■ **Task requirements**
Every line below from the one containing "b-axis length: 5.583 Å" through the one containing "experiment: undoped Ca2Sb2O7" must be transcribed exactly. Omit all lines outside that stretch.

(Beginning of Data excerpts)

Ni6AuAg3In2 (space group P3m1)
functional: r2SCAN meta-GGA
bulk modulus B_0: 125 GPa

TiMo3Se5Te3 (space group P1), neutral Se interstitial, 24-atom cell, from the pure elements
functional: r2SCAN meta-GGA
remark: doubtful: it includes the strain energy of another functional's geometry
formation enthalpy: 1.94 eV

V2CrMn (space group Fm-3m), (110) surface plane, 6.1 Å film
functional: DFT (PBEsol)
surface energy per unit area: 3.48 J/m^2

TiPo (space group P6_3/mmc), (10-10) surface plane, 6.4 Å film
functional: r2SCAN meta-GGA
surface energy per unit area: 0.00 J/m^2

ordered Ga0.5Al2.5N2P (space group Cm), neutral Al on the P site (AlP) (site 2 of 2), 24-atom cell
functional: DD-r²SCANH
remark: doubtful
cell spin magnetic moment: 0.500 Bohr magnetons
largest on-site spin moment: 0.096 Bohr magnetons

Cd4HgS4Se (space group P1), Al substituting for Cd (site 1 of 4), 1 in 12
functional: HSE06 hybrid DFT
calculated largest eigenvalue gap in the neighborhood of the Fermi level: 1.318 eV
calculated occupied-unoccupied gap: 0.000 eV

Co4NiCu2 (space group R3m)
functional: EAM (force field)
modulus of rigidity (Hill average): 64.84 GPa
E_Hill: 170.9 GPa
elastic stiffness coefficient c11: 273.4 GPa
elastic stiffness coefficient c12: 114.7 GPa
elastic stiffness coefficient c13: 87.18 GPa
elastic stiffness coefficient c33: 284.0 GPa

V6CoRh (space group Pm-3)
functional: HSE06 hybrid DFT
density of states within about 0.4 eV of the Fermi energy: 0.553 states/eV per atom
modulus of rigidity (Hill average): 125.7 GPa
E_Hill: 322.2 GPa
elastic stiffness coefficient c11: 472.2 GPa
elastic stiffness coefficient c12: 133.7 GPa
elastic stiffness coefficient c44: 102.8 GPa

Zr2AlSi2 (space group C2/c), (010) surface plane, 5.2 Å film
functional: r²SCAN+SOC
density of states within about 0.2 eV of the Fermi energy: 0.500 states/eV per atom

niobium tungsten rhenium selenide (NbW2ReSe8) (space group Imm2), neutral Re on the Se site (site 1 of 4), 24-atom cell
functional: rVV10
calculated occupied-unoccupied gap: 0.000 eV

BaZnAl3 (space group I4mm)
functional: mTASK
density of states within about 0.4 eV of the Fermi energy: 0.292 states/eV per atom

V2MoMn (space group Fm-3m)
functional: DFT (PBEsol)
density of states within about 0.2 eV of the Fermi energy: 0.598 states/eV per atom
average v_F: 4.991 10⁵ m/s
modulus of rigidity (Hill average): 109.4 GPa
E_Hill: 286.2 GPa
elastic stiffness coefficient c11: 461.6 GPa
elastic stiffness coefficient c12: 142.5 GPa

NiCd3 (space group Pm-3m), (111) surface plane, 9.5 Å film
functional: r2SCAN meta-GGA
work function: 4.31 eV

Fe2Zr3Si4, (010)-oriented slab, about 8 Å thick (on the ordered crystal's own axes)
functional: HSE06 hybrid DFT
net magnetic moment μ: 0.50 Bohr magnetons per atom

LaAuSTe (space group R-3m), sheet, 2 layers
functional: HSE12s
remark: doubtful
E_vac − E_CBM: 4.87 eV

CoFCl (space group P2_1/m), two-dimensional (2D) nanosheet, 1 layer
functional: r²SCAN+rVV10
average nearest-neighbor distance: 2.150 Å
geometric thickness (center to center of the outermost atoms): 2.890 Å
a-axis length: 3.350 Å
b-axis length: 5.583 Å

Rb3AuI2 (space group I4/mmm), (100) surface plane, 7.6 Å film
functional: WC
E_vac − E_CBM: 1.81 eV

Rb4ZnCdPbSn (space group Cm)
functional: HSE06 hybrid DFT
directional harmonic mean hole mass ⟨1/m_h*⟩⁻¹: 0.959 m_e

Nb2MoGe6 (space group C222), (001) surface plane, 20.1 Å film
functional: OFR2
density of states within about 0.2 eV of the Fermi energy: 0.524 states/eV per atom

Ca2Sb2O7 (space group Fd-3m), neutral O vacancy defect (VO) (next to 2 Sb), 44-atom cell
functional: r2SCAN meta-GGA
remark: doubtful
calculated largest eigenvalue gap in the neighborhood of the Fermi level: 0.906 eV
calculated occupied-unoccupied gap: 0.906 eV
experiment: undoped Ca2Sb2O7 (Imma): band gap 3.6 eV (powder)

TiCo2Al5 (space group P2/m)
functional: DFT (PBEsol)
density of states within about 0.4 eV of the Fermi energy: 0.648 states/eV per atom

Hf2Ta2V3C7 (space group R-3m)
functional: TM
density of states within about 0.4 eV of the Fermi energy: 0.420 states/eV per atom

VPd5 (space group Cmmm), (010) surface plane, 11.4 Å film
functional: HSE06 hybrid DFT
calculated band gap E_g: 0.00 eV

CsAgCl2 (space group P4/nmm)
functional: PET-OMAD-S (machine-learned potential)
average volume per atom: 29.9 Å³/atom
experiment: CsAgCl2 (Cmcm): volume 29.84 Å³/atom (diffraction)

NbZnGa (space group P4/nmm)
functional: DFT (PBEsol)
remark: without LO-TO splitting
top zone-centre optical mode: 257 cm⁻¹

Ti2Ni9Zn (space group P4/mmm), neutral Ni vacancy defect (VNi) (site 2 of 4), 48-atom cell, from the pure elements
functional: r2SCAN meta-GGA
formation enthalpy: 2.02 eV

BiSbSTe2 (space group Cm)
functional: rev-vdW-DF2
a-axis length: 19.78 Å
b-axis length: 4.240 Å
lattice parameter c: 7.347 Å
theoretical density: 6.717 g/cc
average nearest-neighbor distance: 2.913 Å
cell angle beta (conventional cell): 97.22 deg

Pt2CuIn4 (space group R-3m), (11-20) surface, 4.3 Å film
functional: HSE06 hybrid DFT
density of states within about 0.2 eV of the Fermi energy: 0.468 states/eV per atom

L12 TaRh3, Sn replacing Rh (SnRh), 1 in 24
functional: HSEsol
density of states within about 0.4 eV of the Fermi energy: 0.354 states/eV per atom

ordered MoS1.75Te0.25 (space group P3m1)
functional: HSE12
calculated largest eigenvalue gap in the neighborhood of the Fermi level: 0.514 eV
calculated occupied-unoccupied gap: 0.514 eV

VNbO4 (space group Pmma)
functional: r2SCAN meta-GGA
net magnetic moment μ: 0.33 Bohr magnetons per atom

Zr2Sn3S10 (space group P-3m1), neutral Sn vacancy defect (VSn) (site 1 of 2), 45-atom cell
functional: r²SCAN+D3(BJ)
average displacement of first-nearest-neighbor atoms away from the defect site: -0.229 Å
largest atomic shift in the host crystal: 1.907 Å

(End of Data excerpts)

■ **Response**
b-axis length: 5.583 Å

Rb3AuI2 (space group I4/mmm), (100) surface plane, 7.6 Å film
functional: WC
E_vac − E_CBM: 1.81 eV

Rb4ZnCdPbSn (space group Cm)
functional: HSE06 hybrid DFT
directional harmonic mean hole mass ⟨1/m_h*⟩⁻¹: 0.959 m_e

Nb2MoGe6 (space group C222), (001) surface plane, 20.1 Å film
functional: OFR2
density of states within about 0.2 eV of the Fermi energy: 0.524 states/eV per atom

Ca2Sb2O7 (space group Fd-3m), neutral O vacancy defect (VO) (next to 2 Sb), 44-atom cell
functional: r2SCAN meta-GGA
remark: doubtful
calculated largest eigenvalue gap in the neighborhood of the Fermi level: 0.906 eV
calculated occupied-unoccupied gap: 0.906 eV
experiment: undoped Ca2Sb2O7 (Imma): band gap 3.6 eV (powder)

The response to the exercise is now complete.